The fins 53 are secured to the core 54 as previously set forth, and a plurality of different fins 53a-d may be employed according to specific fuel processing reactor requirements. Further, the fins 53a-d may be spaced apart a distance, as shown in Figure 7A, or the fins 53a-d may abut one another along the core 14 as illustrated in Figure 7B, according to flow path requirements within the fuel processing reactor.

[0039] The fins 53 may comprise various material types, such as steels or other metal alloys that can be shaped, in order to customize the flow path within the reactor and to further provide for efficient mixing of the gas stream therein. Furthermore, the geometry of the fins 53 may be varied to further customize the flow path and to facilitate efficient mixing. For example,

the fins 53 may comprise geometries including, but not limited to, crest fins, lanced fins, herringbone fins, perforated fins, louvered fins, and/or variegated fins, or a combination thereof. A variety of material types and geometries may be employed along a single core 54, and/or the material types and geometries may be varied between different sections of the fuel processing reactor according to system requirements.

[0040] The fins 53 are similarly coated with a catalyst washcoat as previously described; wherein the catalyst washcoat may be applied either before or after assembly of the fins 53 and the core 54 within the tube.

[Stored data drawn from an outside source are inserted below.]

Relaxed point defects in Ca6Sn2O (Fm-3m)

Each is one defect in a periodic cell, named by the atoms that it adds and removes. Nearby atoms may have rearranged, and its site needn't be the most stable one. Unless it was free, the lattice is the bulk crystal's, which may come from another functional.

One interstitial B atom (BCa36O6Sn12, charge +3), relaxed in r2SCAN:
55
Lattice="9.8309 -4.9154 4.9154 9.8309 4.9154 -4.9154 4.9154 9.8309 4.9154" pbc="T T T"
Ca 9.786 4.987 -2.528
Sn 7.375 2.474 -2.44
Sn 12.284 7.367 -2.442
Ca 7.458 0.028 0.011
Ca 17.209 0.058 0.043
O 19.568 0.089 0.007
Ca 2.357 0.219 -0.01
Ca 9.802 2.395 -0.004
Ca 4.96 2.532 0.002
Ca 14.792 2.527 -0.001
O 4.923 4.92 0.026
Ca 7.321 4.895 -0.016
Ca 12.347 4.934 0.009
O 14.745 4.905 -0.028
Ca 17.157 4.989 -0.041
Ca 14.701 7.293 -0.007
Ca 9.859 7.433 -0.001
O 9.819 9.823 0.034
Ca 12.21 9.802 -0.019
Ca 14.535 12.391 -0.001
Sn 17.196 12.298 2.245
Ca 9.875 -0.009 2.381
Sn 12.316 2.429 2.381
Sn 7.376 2.465 2.435
Ca 4.907 4.888 2.431
Ca 14.788 4.898 2.392
Sn 12.286 7.358 2.433
Ca 19.749 9.762 2.369
Ca 9.867 9.856 2.434
Sn 7.366 -2.432 2.47
Ca 4.926 0.027 2.483
Ca 14.705 0.015 2.521
Sn 17.176 2.486 2.524
Ca 9.876 4.844 2.527
Ca 19.618 4.925 2.532
Sn 17.203 7.376 2.471
Ca 14.712 9.809 2.478
Sn 7.382 7.364 2.664
Ca 9.731 -2.452 4.933
Ca 12.342 -0.075 4.949
Ca 14.697 2.382 4.908
Ca 9.93 2.452 4.893
Ca 7.477 4.695 4.921
O 9.929 4.825 4.907
Ca 12.288 4.858 4.865
Ca 17.249 4.966 4.944
Ca 10.04 7.271 4.911
Ca 19.676 7.316 4.925
B 7.372 7.372 4.912
Ca 14.731 7.427 4.896
O 14.765 9.835 4.878
Ca 17.166 9.78 4.88
Sn 12.292 2.432 7.353
Sn 17.202 7.373 7.351
Ca 14.662 4.986 7.459

One interstitial B atom (BCa36O6Sn12, charge +1), loosely relaxed in r2SCAN:
55
Lattice="9.8309 -4.9154 4.9154 9.8309 4.9154 -4.9154 4.9154 9.8309 4.9154" pbc="T T T"
Sn 7.349 2.479 -2.478
Ca 9.769 5.041 -2.535
Sn 12.283 7.389 -2.474
Sn 11.882 2.853 -2.435
Ca 14.753 2.492 -0.233
Ca 4.949 2.523 -0.103
Ca 7.299 4.941 -0.068
O 14.743 4.915 -0.06
Ca 17.167 4.913 -0.144
Ca 9.831 7.458 -0.054
Ca 12.241 9.814 -0.07
Ca 14.726 12.379 -0.098
Ca 17.27 0.011 0.034
O 9.834 9.814 0.015
Ca 7.416 -0.07 0.079
Ca 9.745 2.435 0.09
Ca 12.317 4.981 0.108
Ca 14.786 7.325 0.091
Ca 9.981 -0.1 2.313
Ca 14.863 4.772 2.332
Ca 20.005 9.394 2.289
Sn 12.325 2.423 2.351
Sn 7.35 2.456 2.429
Sn 17.196 2.458 2.417
Ca 5.04 4.85 2.435
Sn 12.291 7.391 2.433
Ca 14.676 0.094 2.509
Ca 4.842 0.178 2.493
Ca 9.694 5.044 2.518
Ca 19.601 4.985 2.494
Sn 17.233 7.308 2.451
Sn 7.364 7.389 2.499
Ca 9.886 9.678 2.451
Ca 14.587 9.913 2.501
B 18.298 11.179 2.556
Ca 9.867 2.445 4.648
Ca 12.281 4.917 4.663
Ca 17.199 9.818 4.702
O 9.934 4.793 4.827
Ca 14.781 7.412 4.774
Ca 7.284 9.919 4.801
O 9.793 -4.86 4.871
Ca 9.812 -2.47 4.89
O 14.758 0.002 4.9
O 14.755 9.839 4.851
Ca 12.364 -0.032 4.988
Ca 14.735 2.391 4.984
Ca 17.251 4.884 4.975
Ca 19.653 7.246 5.058
Ca 7.519 4.899 5.174
Ca 9.792 7.216 5.193
Sn 12.323 7.352 7.344
Sn 17.21 7.378 7.327
Sn 12.4 2.333 7.378
Ca 14.654 4.982 7.382

One interstitial B atom (BCa36O6Sn12, charge -1, atomic moments summing to 1 μB), loosely relaxed in r2SCAN:
55
Lattice="9.8309 -4.9154 4.9154 9.8309 4.9154 -4.9154 4.9154 9.8309 4.9154" pbc="T T T"
Ca 9.868 4.927 -2.501
Sn 12.305 7.397 -2.471
Ca 2.406 0.04 -0.035
Ca 17.264 -0.025 0.035
Ca 9.777 2.332 -0.003
Ca 4.959 2.523 0.01
Ca 14.785 2.515 0.006
B 9.831 4.916 -0.003
Ca 12.327 4.873 0.036
O 14.774 4.913 -0.005
Ca 17.147 4.946 -0.031
Ca 7.333 4.959 -0.036
Ca 14.705 7.312 -0.012
Ca 9.886 7.501 0.001
Ca 12.242 9.897 -0.04
Ca 14.79 12.36 0.014
Ca 9.874 -0.026 2.407
Sn 17.199 2.481 2.443
Ca 4.954 4.919 2.397
Ca 14.785 4.904 2.393
Ca 19.706 9.837 2.402
Ca 9.867 9.856 2.399
Sn 12.273 12.269 2.443
Sn 17.219 12.27 2.449
Sn 7.385 -2.454 2.46
Sn 12.284 -2.459 2.464
Ca 4.877 0 2.513
Ca 14.711 0.012 2.517
Sn 7.361 2.436 2.474
Sn 12.298 2.437 2.472
Ca 9.795 4.904 2.494
Ca 19.623 4.945 2.504
Sn 7.358 7.397 2.468
Sn 12.309 7.393 2.472
Sn 17.205 7.377 2.452
Ca 14.712 9.809 2.512
Ca 9.792 -2.513 4.921
Ca 12.345 -0.026 4.948
O 14.716 0.006 4.915
Ca 14.711 2.404 4.909
Ca 9.871 2.513 4.911
Ca 7.426 4.88 4.947
O 9.837 4.903 4.946
Ca 12.229 4.94 4.88
Ca 17.26 4.898 4.94
O 19.656 4.993 4.902
Ca 9.789 7.302 4.904
Ca 19.624 7.349 4.915
Ca 14.786 7.4 4.915
O 14.754 9.755 4.924
Ca 17.15 9.85 4.888
Ca 12.337 9.768 4.955
Sn 12.286 2.459 7.373
Ca 14.702 4.912 7.42
O 14.741 4.928 9.792

One interstitial B atom (BCa36O6Sn12, charge -3), relaxed in r2SCAN:
55
Lattice="9.8309 -4.9154 4.9154 9.8309 4.9154 -4.9154 4.9154 9.8309 4.9154" pbc="T T T"
Ca 9.857 4.917 -2.457
Sn 12.332 7.426 -2.51
Ca 2.392 0.021 -0.014
Ca 7.439 -0.014 0.018
Ca 12.223 0.037 -0.004
Ca 17.269 -0.004 0.033
Ca 4.95 2.528 0.004
Ca 9.806 2.464 0.001
Ca 14.759 2.53 0.007
Ca 7.378 4.94 -0.023
B 9.83 4.916 -0.003
Ca 12.281 4.893 0.021
O 14.798 4.92 -0.005
Ca 17.147 4.935 -0.015
Ca 14.715 7.307 -0.004
Ca 9.859 7.369 -0.004
Ca 12.223 9.848 -0.021
Ca 14.772 12.366 0.019
Ca 9.853 0.005 2.39
Sn 17.164 2.513 2.409
Ca 4.95 4.911 2.386
Ca 9.806 4.915 2.449
Ca 14.758 4.905 2.385
Ca 9.856 9.816 2.379
Ca 19.686 9.842 2.407
Sn 12.237 12.245 2.404
Sn 17.259 12.234 2.413
Ca 4.884 0.007 2.522
Ca 14.737 0.009 2.525
Sn 7.336 2.405 2.512
Sn 12.335 2.407 2.511
Ca 19.644 4.913 2.518
Sn 7.32 7.433 2.503
Sn 12.346 7.415 2.515
Sn 17.212 7.374 2.466
Ca 14.723 9.853 2.53
Ca 9.81 -2.523 4.92
Ca 12.342 -0.015 4.932
O 14.692 0 4.914
Ca 14.737 2.388 4.906
Ca 9.852 2.524 4.911
Ca 7.437 4.895 4.93
Ca 12.224 4.923 4.881
Ca 17.268 4.879 4.92
O 19.643 4.985 4.888
Ca 9.809 7.299 4.901
Ca 19.638 7.328 4.925
Ca 14.773 7.42 4.906
O 14.764 9.762 4.936
O 9.848 4.893 4.98
Sn 12.285 2.465 7.374
Ca 14.723 4.91 7.414
Sn 12.302 7.37 7.374
Sn 17.194 7.373 7.369
O 14.728 4.939 9.756

One interstitial B atom (BCa36O6Sn12, charge -2, atomic moments summing to 0.5 μB), relaxed in r2SCAN:
55
Lattice="9.8309 -4.9154 4.9154 9.8309 4.9154 -4.9154 4.9154 9.8309 4.9154" pbc="T T T"
Ca 9.877 4.923 -2.519
Sn 12.321 7.415 -2.497
Ca 12.229 0.03 -0.013
Ca 17.265 -0.011 0.027
Ca 9.784 2.4 0.004
Ca 4.976 2.529 0.006
Ca 14.753 2.529 0.008
Ca 7.415 4.949 -0.031
B 9.831 4.916 -0.003
Ca 12.247 4.884 0.03
O 14.762 4.917 -0.002
Ca 17.13 4.943 -0.024
Ca 14.686 7.306 -0.007
Ca 9.878 7.433 -0.004
Ca 12.236 9.877 -0.038
Ca 14.787 12.359 0.003
Ca 9.865 -0.005 2.404
Sn 17.177 2.501 2.418
Ca 4.975 4.912 2.386
Ca 14.751 4.907 2.387
Ca 9.872 9.832 2.385
Ca 19.695 9.84 2.414
Sn 17.24 12.249 2.423
Sn 12.255 12.257 2.415
Sn 7.379 -2.458 2.458
Ca 4.857 0.005 2.524
Ca 14.743 0.007 2.524
Sn 7.344 2.418 2.501
Sn 12.32 2.419 2.499
Ca 9.787 4.91 2.513
Ca 19.631 4.923 2.506
Sn 7.335 7.418 2.494
Sn 12.329 7.404 2.502
Sn 17.204 7.373 2.463
Ca 14.706 9.834 2.525
Ca 9.799 -2.511 4.908
Ca 12.362 -0.023 4.941
O 14.73 0.003 4.913
Ca 14.744 2.39 4.903
Ca 9.865 2.512 4.924
Ca 12.23 4.929 4.886
Ca 17.264 4.886 4.928
O 19.651 4.982 4.893
Ca 9.793 7.305 4.913
Ca 19.628 7.336 4.921
Ca 14.782 7.412 4.91
O 14.758 9.765 4.932
Ca 7.322 9.875 4.87
Ca 7.427 4.876 4.959
O 9.843 4.899 4.977
Ca 12.341 9.786 4.954
Sn 12.291 2.462 7.375
Ca 14.714 4.911 7.408
Sn 17.199 7.374 7.37
O 14.736 4.933 9.76

One interstitial B atom (BCa36O6Sn12, atomic moments summing to 0.4 μB), loosely relaxed in r2SCAN:
55
Lattice="9.8309 -4.9154 4.9154 9.8309 4.9154 -4.9154 4.9154 9.8309 4.9154" pbc="T T T"
Sn 7.354 2.47 -2.464
Ca 9.775 5.049 -2.524
Sn 12.27 7.398 -2.467
Sn 11.887 2.855 -2.426
Ca 14.721 2.46 -0.24
Ca 17.155 4.894 -0.161
Ca 4.954 2.52 -0.085
Ca 7.296 4.937 -0.081
O 14.736 4.921 -0.061
Ca 12.234 9.819 -0.071
Ca 14.726 12.396 -0.083
Ca 9.83 7.449 -0.038
O 9.828 9.81 0.011
Ca 7.414 -0.069 0.09
Ca 17.249 0.015 0.064
Ca 9.75 2.441 0.082
Ca 12.306 4.97 0.112
Ca 14.797 7.323 0.075
Ca 10.024 -0.091 2.301
Ca 14.872 4.764 2.322
Ca 20.037 9.399 2.292
Sn 7.368 2.441 2.431
Sn 12.321 2.432 2.363
Sn 17.203 2.456 2.43
Ca 5.064 4.856 2.442
Sn 17.233 7.315 2.44
Sn 12.309 7.376 2.431
Ca 14.658 0.068 2.498
Ca 4.807 0.159 2.498
Ca 9.669 5.041 2.507
Ca 19.59 4.983 2.488
Sn 7.363 7.388 2.493
Ca 9.894 9.689 2.451
Ca 14.57 9.924 2.508
B 18.36 11.186 2.531
Ca 9.861 2.445 4.668
Ca 12.276 4.922 4.664
Ca 17.23 9.867 4.652
O 9.95 4.772 4.795
Ca 14.812 7.424 4.776
Ca 7.262 9.904 4.801
O 9.771 -4.843 4.858
Ca 9.8 -2.469 4.885
O 14.754 0 4.904
O 14.752 9.837 4.853
Ca 12.364 -0.037 4.996
Ca 14.73 2.389 4.972
Ca 17.248 4.882 4.985
Ca 19.644 7.25 5.065
Ca 7.529 4.953 5.211
Ca 9.766 7.211 5.189
Sn 12.32 7.361 7.339
Sn 17.218 7.357 7.342
Sn 12.415 2.319 7.373
Ca 14.632 4.977 7.378

One interstitial B atom (BCa36O6Sn12, charge +2, atomic moments summing to 0.5 μB), relaxed in r2SCAN:
55
Lattice="9.8309 -4.9154 4.9154 9.8309 4.9154 -4.9154 4.9154 9.8309 4.9154" pbc="T T T"
Ca 9.792 4.978 -2.513
Sn 7.367 2.458 -2.447
Sn 12.299 7.376 -2.442
Ca 7.46 0.013 0.012
Ca 17.211 0.044 0.04
O 19.572 0.087 0.012
Ca 2.345 0.181 -0.021
Ca 9.806 2.404 -0.029
Ca 4.958 2.536 -0.001
Ca 14.787 2.522 -0.017
O 4.924 4.919 0.027
Ca 7.327 4.903 0.003
Ca 12.339 4.928 -0.009
O 14.742 4.907 -0.031
Ca 17.154 4.981 -0.041
Ca 14.704 7.289 -0.005
Ca 9.856 7.426 0.024
O 9.817 9.823 0.032
Ca 12.205 9.815 -0.02
Ca 14.574 12.404 0.006
Sn 17.201 12.286 2.311
Ca 9.882 0 2.377
Sn 12.311 2.436 2.387
Sn 7.363 2.454 2.435
Ca 4.919 4.9 2.424
Ca 14.782 4.893 2.393
Sn 12.294 7.374 2.439
Ca 9.856 9.847 2.424
Ca 19.737 9.778 2.382
Sn 7.37 -2.437 2.464
Ca 4.914 0.015 2.486
Ca 14.711 0.019 2.518
Sn 17.182 2.478 2.52
Ca 9.871 4.852 2.511
Ca 19.611 4.915 2.534
Sn 17.206 7.362 2.463
Ca 14.722 9.817 2.487
Sn 7.377 7.375 2.6
Ca 9.743 -2.461 4.923
Ca 14.706 2.389 4.927
Ca 9.92 2.46 4.903
Ca 7.49 4.731 4.93
O 9.924 4.828 4.901
Ca 12.286 4.873 4.87
Ca 10.002 7.259 4.904
Ca 19.665 7.317 4.928
B 7.371 7.37 4.913
Ca 14.744 7.428 4.893
O 14.764 9.837 4.879
Ca 17.171 9.796 4.868
Ca 12.342 -0.066 4.951
Ca 17.24 4.95 4.956
Sn 12.288 2.437 7.362
Ca 14.672 4.973 7.447
Sn 17.204 7.384 7.36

Accordingly, the catalyst washcoat may also be tailored to the specific application requirements by varying the thickness and surface area thereof within the assembly and/or along the fins 53.

[0041] The present invention provides a customized flow path substrate wherein specific fin materials and geometries are tailored in order to customize a flow path and to facilitate efficient mixing of gases within a fuel processing reactor. As a result, a fuel processing system may operate more efficiently at a lower cost and weight with the tailored flow paths and mixing provided by the teachings of the present invention.

[0042] The description of the invention is merely exemplary in nature and, thus, variations that do not depart from the substance of the invention are intended to be within the scope of the invention. Such variations are not to be regarded as a departure from the spirit and scope of the invention.